Reputation: 91
int palindrome(char * str){
char * pt1 = str;
char * pt2 = str;
if(pt1==NULL){
std::cout<<"\n invalid string";
return -1;
}
while(*pt2 != '\0')
pt2++;
pt2--;
while(pt1 < pt2){ // why does this work correctly ?
if(*pt1 != *pt2){
std::cout<<"\n not palindrome";
return 0;
}
else{
pt1++;
pt2--;
}
}
std::cout<<"\n yes palindrome";
return 1;
}
hello
this is a function to check if the passed char* points to a palindrome/not.
here two pointers
pt1 - starts from begining moves fwds
pt2 - starts from end moves backwards
now i do not want them to continue once they meet in the middle..
SO i check if always pt1
why? i am not comparing *pt1 vs *pt2.
what values does it compare ?
Upvotes: 2
Views: 181
Reputation: 281
These are the three concepts leading this block of code executing correctly:
Due to the fact that pointers are really just integers (such as 0x000001, 0x000002 etc) you can use comparison operators on them.

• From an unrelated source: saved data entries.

wurtzite ZnS (space group No. 186) (+1.5% biaxial strain in the (0001) plane) was studied in Stillinger-Weber (force field), where its E(ε) − E(0) equals 2.498 meV/atom and its average in-plane stress (σxx + σyy)/2 (tensile > 0) equals 1.359 GPa.
Within optB88-vdW, rutile IrO2 (-2.25% biaxial strain in the (100) plane) is found to have a DOS near EF (about ±0.2 eV) of 0.511 states/eV per atom, an E(ε) − E(0) of 11.22 meV/atom and an average in-plane stress (σxx + σyy)/2 (tensile > 0) of -7.173 GPa.
Within DFT (r2SCAN), beta-NaN3 (at 6 GPa) is found to have a relative volume change of -14.21 %.
In the lab, unstrained SiC (6H, P63mc) shows an electron mass of 0.61 m_e. 2H-SiC (+1.5% shear strain between [0001] and [11-20]) was studied in RPBE, where its electron band mass equals 0.37 mₑ.
zinc-blende AlAs (space group No. 216) (+1.5% biaxial strain in the (110) plane) was studied in GFN1-xTB (tight binding), where its lowest optical-branch frequency at the BZ center (negative for an imaginary mode) equals 321.1 cm-1.
Within DFT-PBE, D03 LaMg3 (remark: doubtful) is found to have a mean carrier speed at the Fermi energy of 5.343 10⁵ m/s.
When PbF2 (cubic, Fm-3m) at ambient pressure is measured, the band gap is 5.0 eV. beta-PbF2 (at 15 GPa) was studied in DFT (LDA), where its computed bandgap equals 4.1 eV.
Measurements on unstrained BAs (F-43m) find a volume of 13.63 Å³/atom (diffraction). cubic BAs (space group No. 216) (-1.2% biaxial strain in the (001) plane) was studied in PBE+D3, where its atomic volume equals 13 A^3/atom.
Within DFT-PBEsol, LaRu2Si2 (space group No. 139) is found to have a phonon-limited basal-plane resistivity at 300 K of 24.53 μΩ cm, a phonon resistivity ρph parallel to c at T = 300 K of 8.819 μΩ cm, a dimensionless electron–phonon coupling λel-ph of 0.246 and an average distance an electron travels between collisions at 300 K of 10.46 nm.
Within PET-OMAD-S (machine-learned potential), WSi (space group No. 221) (remark: without LO-TO splitting) is found to have a maximum zone-center phonon frequency (no LO-TO splitting) of 301 cm-1.
Within PBE0@PBE, alpha-Mg3Sb2 (at 1 GPa) is found to have a computed direct gap Eg,dir of 2.394 eV.
Within DFT (r2SCAN), RuPtAgAl (space group No. 216) is found to have an atomic volume of 15 A^3/atom.
hcp Cd (at 2 GPa) was studied in PBE+D4 (remark: without LO-TO splitting), where its maximum zone-center phonon frequency (no LO-TO splitting) equals 130 cm-1.
ordered Sr0.75Ca0.25Te (space group No. 221) was studied in DFT-PBEsol, where its atomic volume equals 35 A^3/atom.
In experiments on CdSe (F-43m), the band gap is 1.7 eV (zincblende, 300 K). Within GW (G0W0 from PBE), zinc-blende CdSe is found to have a computed direct gap Eg,dir of 1.289 eV.
ordered AlAs0.5Sb0.5 (space group No. 115) (-1.2% uniaxial strain along [001]) was studied in DFT-PBEsol, where its E(ε) − E(0) equals 0.717 meV/atom and its uniaxial normal stress (compression negative) equals -0.709 GPa.
hexagonal close-packed Zr (+2.4% uniaxial strain along [11-20]) was studied in DFT (r2SCAN), where its DOS near EF (about ±0.2 eV) equals 0.867 states/eV per atom, its Drude ħω_p (rms average over x, y and z) equals 4.079 eV, its direction-averaged ρλ equals 14.22 10⁻¹⁶ Ω m², its E(ε) − E(0) equals 4.072 meV/atom and its uniaxial normal stress (compression negative) equals 2.304 GPa.
As measured, In0.5Al0.5P (alloy, F-43m) has a smallest direct gap of 2.61 eV (film, 6e+17 carriers per cm³, p-type cladding layer in laser structure, photoreflectance). Within HSE06@PBE, ordered In0.5Al0.5P (space group No. 156) is found to have a computed direct gap Eg,dir of 2.392 eV.
Within DFT-PBE, rhombohedral Al4C3 (at 20 GPa) is found to have an electron band mass of 0.34 mₑ.
In experiments on BN (F-43m), the shear modulus is 405 GPa (cubic, polycrystal, 298 K), the Young's modulus is 850 GPa (cubic, ceramic, 298 K), the C11 is 820 GPa (cubic, 298 K), the C12 is 190 GPa (cubic, 298 K) and the C44 is 480 GPa (cubic). BN (space group No. 216) was studied in DFT-PBEsol, where its Hill shear modulus equals 389.7 GPa, its Hill Young's modulus EH equals 875.2 GPa, its elastic stiffness constant C11 equals 792.9 GPa, its elastic stiffness constant C12 equals 183.9 GPa and its elastic stiffness constant C44 equals 459.7 GPa.
ordered Zr0.75Ti0.25N (space group No. 221) was studied in PET-OMAD-S (machine-learned potential), where its atomic volume equals 11 A^3/atom.
NaO3Br (space group No. 160) was studied in DFT (r2SCAN), where its electron band mass equals 0.63 mₑ.
Experiment gives AuGa2 (Fm-3m) at ambient pressure a volume of 18.57 Å³/atom (diffraction). Within WC, AuGa2 (space group No. 225) (at 2.5 GPa) is found to have an atomic volume of 19 A^3/atom.
Within PET-OMAD-S (machine-learned potential), ordered MgTe0.5Se0.5 (space group No. 8) is found to have an E_form of -1.0 eV/atom.
MoTaC2 (space group No. 160) was studied in DFT-PBE, where its computed bandgap equals 0.0 eV.
Hf2CN (space group No. 123) was studied in DFT (r2SCAN), where its DOS near EF (about ±0.2 eV) equals 0.215 states/eV per atom and its mean carrier speed at the Fermi energy equals 9.239 10⁵ m/s.
α-MoB2 (space group No. 191) was studied in DFT-PBEsol, where its basal-plane resistivity scaling figure of merit (ρ0λ) equals 5.537 10⁻¹⁶ Ω m² and its bulk resistivity × MFP, c direction equals 4.528 10⁻¹⁶ Ω m².
TiTaCu2 (space group Pmmm) was studied in PET-OMat-S (machine-learned potential) (remark: without LO-TO splitting), where its maximum zone-center phonon frequency (no LO-TO splitting) equals 246 cm-1.
Within PET-OMAD-S (machine-learned potential), TaAl5 (space group P6322) is found to have an atomic volume of 16 A^3/atom.
Experimentally, La2O2S (P-3m1) has a thermal conductivity of 0.05 W/(cm K), or 5 W/(m K) (hexagonal, single crystal). Within PET-OMAD-S+D3(BJ) (machine-learned potential), hexagonal La2O2S (space group P-3m1) is found to have a mean phonon thermal conductivity κph at a temperature of 300 K of 8.479 W/m-K, a phonon thermal conductivity perpendicular to the c-axis at 300 K of 10.15 W/m-K, a c-axis component of the lattice thermal conductivity tensor at 300 K of 5.130 W/m-K and an isotopically pure lattice thermal conductivity κ_pure at 300 K, averaged over x, y and z of 8.498 W/m-K.
Within revPBE, LaGa2 (space group No. 191) is found to have a DOS near EF (about ±0.2 eV) of 0.543 states/eV per atom and a mean carrier speed at the Fermi energy of 4.687 10⁵ m/s.
B2 PdCu (+2% uniaxial strain along [110]) was studied in DFT (r2SCAN), where its mean carrier speed at the Fermi energy equals 4.180 10⁵ m/s, its Drude ħω_p (rms average over x, y and z) equals 5.914 eV, its direction-averaged ρλ equals 10.31 10⁻¹⁶ Ω m², its E(ε) − E(0) equals 2.219 meV/atom and its uniaxial normal stress (compression negative) equals 2.704 GPa.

Lastly due to the fact that the memory for the string will be continuous and increasing, there is a level of abstraction that you can make: Pointers further along in memory will evaluate as greater than addresses earlier in memory.
Upvotes: 3
Reputation: 5664
There two kinds of comparison you use in your code, pt1 < pt2
and *pt1 != *pt2
. In the first case, you compare memory addresses, i.e. where in the string you are right now. Once pt1 >= pt2
, your pointers are crossing or will have crossed. In the second case, you dereference pointers using the *
-operator and compare the values these pointers point to.
Upvotes: 1
Reputation: 412
Pointers are addresses. When you compare two pointers it's comparing their addresses, which is wrong for your use. You'll need to maintain an offset or other variables of the integer kind to figure out when the positions meet.
Upvotes: -3
Reputation: 106609
Pointers model memory addresses. Because the first pointer points somewhere in memory before the second, the less than comparison succeeds.
They don't continue when they meet in the middle because when a == b
, then a < b
must be false.
Upvotes: 1
Reputation: 21793
A pointer points to a place in memory. The value of a pointer is thus a memory address. For a given memory allocation, every byte in it is contiguous and has the next higher address assigned to it (0x0000, 0x0001, 0x0002 and so on) So, when a pointer is greater than another pointer and both pointers belong to the same memory allocation, it is further along in said allocation.